Ukraine is currently suffering through blackouts and a lack of hot water after Russian missile attacks on its power plants and pumping stations
Winter is now beginning in Ukraine with temperatures regularly dropping below freezing leaving people shivering in their homes (pictured, snow in Kyiv on Wednesday)
Zelensky said the coming week could be as difficult as the previous week, when attacks on electricity infrastructure subjected Ukrainians to the most acute power cuts since Russian troops invaded in February.
‘Our defence forces are getting ready. The entire country is getting ready,’ he said. ‘We have worked out all the scenarios, including with our partners.’
NATO leaders are currently meeting in Romania to discuss the next phase of support for Ukraine, with advanced missile defences top of the agenda.
Jen Stoltenberg, head of the alliance, and US officials have suggested talks are ongoing to give Patriot anti-air defences to Kyiv.
The missile batteries are adept at shooting down incoming rockets but are complex and difficult to operate, meaning they are often supplied with an experienced crew.
For example, when Germany has lent Patriot batteries to Slovakia and Turkey in the past they have also supplied men to operate the weapon.
That complicates the picture in Ukraine, due to fears Russia would try to target the Patriots and could end up killing NATO personnel potentially sparking war between global super-powers.
Ukraine has called on allies to urgently supply air defence systems that can be used to protect its critical infrastructure, or else risk a fresh refugee crisis
Dmitry Medvedev, former Russian president and now head of the security council, warned yesterday that NATO would be making itself a ‘legitimate target’ by supplying the weapons.

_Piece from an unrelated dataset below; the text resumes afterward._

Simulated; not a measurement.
{"formula": "UMnAsN", "space_group": "P4/nmm", "property": "electric field gradients and quadrupole couplings", "method": {"name": "r²SCAN", "program": "dft", "known_error": "In our tests on 74 crystals, none a known magnet or with a U, 83 quadrupole couplings lay typically 10% from the measured ones, but small ones can be far off, and in four salts with nearly degenerate d orbitals Fe's Mössbauer splittings were mostly 1.6 to 3 times too large."}, "notes": ["The gradients are for atoms at rest. Vzz is the tensor's principal value of largest size. A coupling is the size of eQVzz/h, for the isotope's tabulated quadrupole moment Q (Stone, IAEA, INDC(NDS)-0833, 2021).", "Spin–orbit coupling is left out, which can move the gradients at and beside U. In our tests it moved some heavy elements' by next to nothing, and Bi's in Bi₂Se₃ by over half.", "The gradients are those of the magnetic state, whose order, uneven filling of the orbitals or slight distortion can give a site a gradient or an asymmetry that the structure's symmetry forbids. Where it makes a site's atoms differ, the largest is given. An NQR line leaves out the hyperfine field of that order, which would split it.", "The remaining notes are on the crystal's structure and ground state.", "A partly filled 5f shell has several states in r²SCAN, and a calculation can end in one that is up to 0.1 eV per atom above the lowest, with another gap and another ranking of the magnetic orders. In our tests, r²SCAN's volumes for metals with moments on uranium ran from 4% too small to 7% too large. In our tests against measurement, r²SCAN bound U₂N₃ too strongly, by 0.12 to 0.15 eV per atom, though it had UN's formation energy right.", "DFT can miss strong correlation in the 5f bands of uranium, so the real states at the Fermi level may be quite different.", "r²SCAN can give a metal moments that are too large, or that the real one lacks, and can choose the wrong order."], "caution": "Some of these results are doubtful; see the notes after them.", "structure": {"origin_choice": 2, "cell": {"a": 3.946, "c": 8.819}, "sites": [["U", "2c", 0.25, 0.25, 0.3717], ["Mn", "2a", 0.75, 0.25, 0], ["As", "2c", 0.25, 0.25, 0.8232], ["N", "2b", 0.75, 0.25, 0.5]], "relaxed_in": "r²SCAN", "starting_structure": "a guess, made by putting other elements into a known structure and scaling its cell"}, "values": {"sites": {"U": {"Vzz_1e21_V_per_m2": null}, "Mn": {"Vzz_1e21_V_per_m2": 1.85, "asymmetry": 0.46, "isotope": "55Mn", "quadrupole_coupling_size_MHz": 14.7, "highest_NQR_line_MHz": 4.26}, "As": {"Vzz_1e21_V_per_m2": -1.16, "asymmetry": 0.06, "Vzz_axis": "along c", "isotope": "75As", "quadrupole_coupling_size_MHz": 8.7, "highest_NQR_line_MHz": 4.35}, "N": {"Vzz_1e21_V_per_m2": -0.13, "asymmetry": 0.9, "isotope": "14N", "quadrupole_coupling_size_MHz": 0.066, "highest_NQR_line_MHz": 0.064}}}, "ground_state": {"method": "r²SCAN", "program": "dft", "energy_above_hull_meV_per_atom": 0, "magnetic_order": "antiferromagnetic"}, "notes_on_the_results": {"notes": ["In 10²¹ V/m², Vzz comes out as +30.1 (asymmetry 0.02) at U. That isn't given as a value, since the f shell may be partly filled, and this calculation can't be relied on for which of its orbitals are filled.", "By Löwdin's projections, As's p orbital along the axis of Vzz holds 1.37 electrons, and the two across it 1.36 each on average. These counts move charge from anions to cations, so they compare only between sites with like neighbours, and to about 0.03 electron. In our tests an imbalance of under 0.2 electron followed the gradient poorly.", "At Mn and N, a coarser mesh of k-points may change the gradient by up to a quarter, or by 0.04 × 10²¹ V/m² where it is small.", "Where the asymmetry is near 1, Vzz's sign and axis say little.", "The remaining notes are on the crystal's structure and ground state.", "The ground state's moments on uranium are the spins alone, without the orbital moments that spin–orbit coupling brings. The real moments on uranium, and their order, may be quite different, and in many such metals they vanish.", "In its magnetic order, a distortion strains the crystal by up to 0.6% and shifts atoms by up to 0.02 Å, which is averaged out in the structure that is given.", "Spin–orbit coupling takes the ground state's density of states at the Fermi level from 0.46 to 0.24 per eV per atom."]}, "run_times": {"this_property": ["r²SCAN single point with electric field gradients, 2 runs (16 atoms, spin-polarised): 80 s (324 k-points) and 3.0 min (702 k-points) on 16 vCPUs (Intel Xeon).", "r²SCAN single point (16 atoms, 324 k-points, spin-polarised): 1.7 min on 16 vCPUs (Intel Xeon).", "Together these used 96 vCPU-minutes."]}}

He wrote on Telegram: ‘If… NATO supplies Kyiv fanatics with Patriot complexes along with NATO personnel, they will immediately become a legitimate target…
‘I hope the Atlantic impotents understand this.’
Kyiv says around 50 per cent of its energy infrastructure is damaged including a third of its power generating capacity, leading to blackouts across the country.
Entire cities, including the capital Kyiv, are being plunged into darkness for hours or days at a time even as temperatures fall below freezing.
Mr Stoltenberg has accused Putin of trying to ‘weaponise winter’ and spark a new wave of refugees into Europe after failing to achieve victory on the battlefield.
Never-the-less, Ukraine’s Western allies have vowed to keep supporting the country for ‘however long it takes’ to achieve victory.